By Leigh McLeroy, 252 pages.
Leigh McLeroy makes biblical stories strikingly, powerfully immediate to her own life. Individual episodes from her life, such as escaping a hurricane on hopelessly clogged highways with one million other people evokes straightforward and clear, yet intimate, theological reflection on the exodus of the Israelites.
With modern readers in mind, she notes that the goal-oriented Israelites simply aimed to run away from the Egyptians, while process-oriented Yahweh pushed them to understand the deeper meaning of the journey of the exodus and how the experience could change their hearts.
The Beautiful Ache exemplifies a living biblical theology, which is central to Christianity since many under-enthusiastic Christians characterize church as boring or unconnected to their personal lives.

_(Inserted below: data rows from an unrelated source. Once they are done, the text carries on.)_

compound, space group, system, observed, functional, remark, result
trigonal Ti2ZrN3, "P-3m1, No. 164", "(10-10) surface plane, 8.0 Å film", -, DFT (PBE), doubtful: it includes the strain energy of another functional's geometry, surface energy σ 2.6 J m-2
trigonal Ga2InN3, "P3m1, No. 156", -, -, optB88-vdW, -, calculated largest gap near EF 0.439 eV; calculated energy gap between occupied and unoccupied states 0.439 eV
Hg3Zn5Se8, Pm, -, -, MACE-MPA-0 (machine-learned potential), -, G_Hill 18.28 GPa; VRH-averaged elastic modulus E 48.75 GPa
monoclinic TaAlO4, "C2/c, No. 15", "(010) surface plane, 15.0 Å film", -, RPBE, -, CBM depth below vacuum 3.7 eV
monoclinic Al5Zn2, "C2/m, No. 12", "indium-for-zinc substitution, under +1.5% of biaxial strain in the (001) plane ({311} on the underlying cubic axes), 1 in 10", -, DFT (PBE), -, N(E) within ~0.4 eV of EF 0.372 states/eV per atom
NiAgIn3, P3m1, -, -, MACE-MPA-0 (machine-learned potential), -, C44 25.45 GPa; isotropic Poisson ratio (VRH) 0.349; longitudinal sound velocity vl (polycrystalline) 3.548 km s⁻¹; polycrystalline transverse sound velocity 1.709 km s⁻¹; Debye temperature from elastic constants 208.5 K
rock-salt ZrN, -, -, -, DFT (r2SCAN), -, N(E) within ~0.2 eV of EF 0.323 states/eV per atom; Fermi velocity averaged over the Fermi surface 10.47 10⁵ m/s
bcc In, -, "(001) surface plane, 17.2 Å film", In (phase not stated): work function 4.12 eV (polycrystal or average over low-index faces), DFT (PBEsol), -, WF 3.6 eV
WC-type MoP, -, -, -, MS2, doubtful: it includes the strain energy of another functional's geometry, heat of formation -0.6 eV atom⁻¹
orthorhombic Bi2Li, "Cmcm, No. 63", "(010) surface plane, 15.3 Å film", -, rVV10, -, N(E) within ~0.2 eV of EF 0.441 states/eV per atom
HfTi2Nb3C3N3, Cm, -, -, MACE-MPA-0 (machine-learned potential), -, heat of formation -1.1 eV atom⁻¹
GeCrTe3, -, isolated sheet, -, MS2, -, maximum local spin moment 2.811 μ_B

First-principles data

Compound; Space group; Functional; Remark; Largest atomic moment [μB]; Magnetisation [T]; Size of the spin polarisation at Fermi level [%]; Lead of parallel spins over the best other order [meV per magnetic atom]
Ni3Ta7O20; Cmmm; DFT-r2SCAN; the magnetic order is undecided; 1.57; 0.17; 100; -1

McLeroy shows how these complaints reflect not the essence the faith but only the boredom and mediocrity of many believers.
Interestingly, the author roots this practice in her deep, C.S. Lewis-inspired contention that her lack of fulfillment in this life must point to the fact that we were not made for this world, but for another. Paradoxically, this doesn't mean that she has an attitude problem with this world:
“I live en route, in between. And as much as I dream of heaven, I love this life on earth. I love the sights and sounds and smells of it, the faces of family and friends, and the comforts of music and art and laughter and delicious meals.... Still, I yearn for what I haven't gained but have only glimpsed. I long for more than the simple goodnesses I have known.”
She likens her life, in other words, to the journey of the exodus – a simple, traditional point made relentlessly and countlessly over the centuries. When Christians fail to live out and preach simple points like this, our churches get into all sorts of trouble by wandering off into agendas and utopia-building.
The author reads her life's stories into biblical episodes so well because she understands the ingredients to a great and meaningful tale. She tells of attending a horse-whispering show, where untamed horses befriend humans for the first time, and weaves it into her own life by finding its deeper meaning:
“Something big had happened here. We had been given text and subtext. A story had unfolded before us with all its integrative parts: antagonist, protagonist, conflict, climax, resolution.”
Thinking of life's tidbits as part of one long-running movie -- one's life -- which in turn is participating in a longer-running movie -- Sacred or Biblical-Christian History -- undergirds a lot of powerful Christian imagery. Rather than meaningless, our individual lives are participating in something enormously big and important.
McLeroy's humility and spiritual sense bring this out in her book, addressing topics such as work, home, and suffering.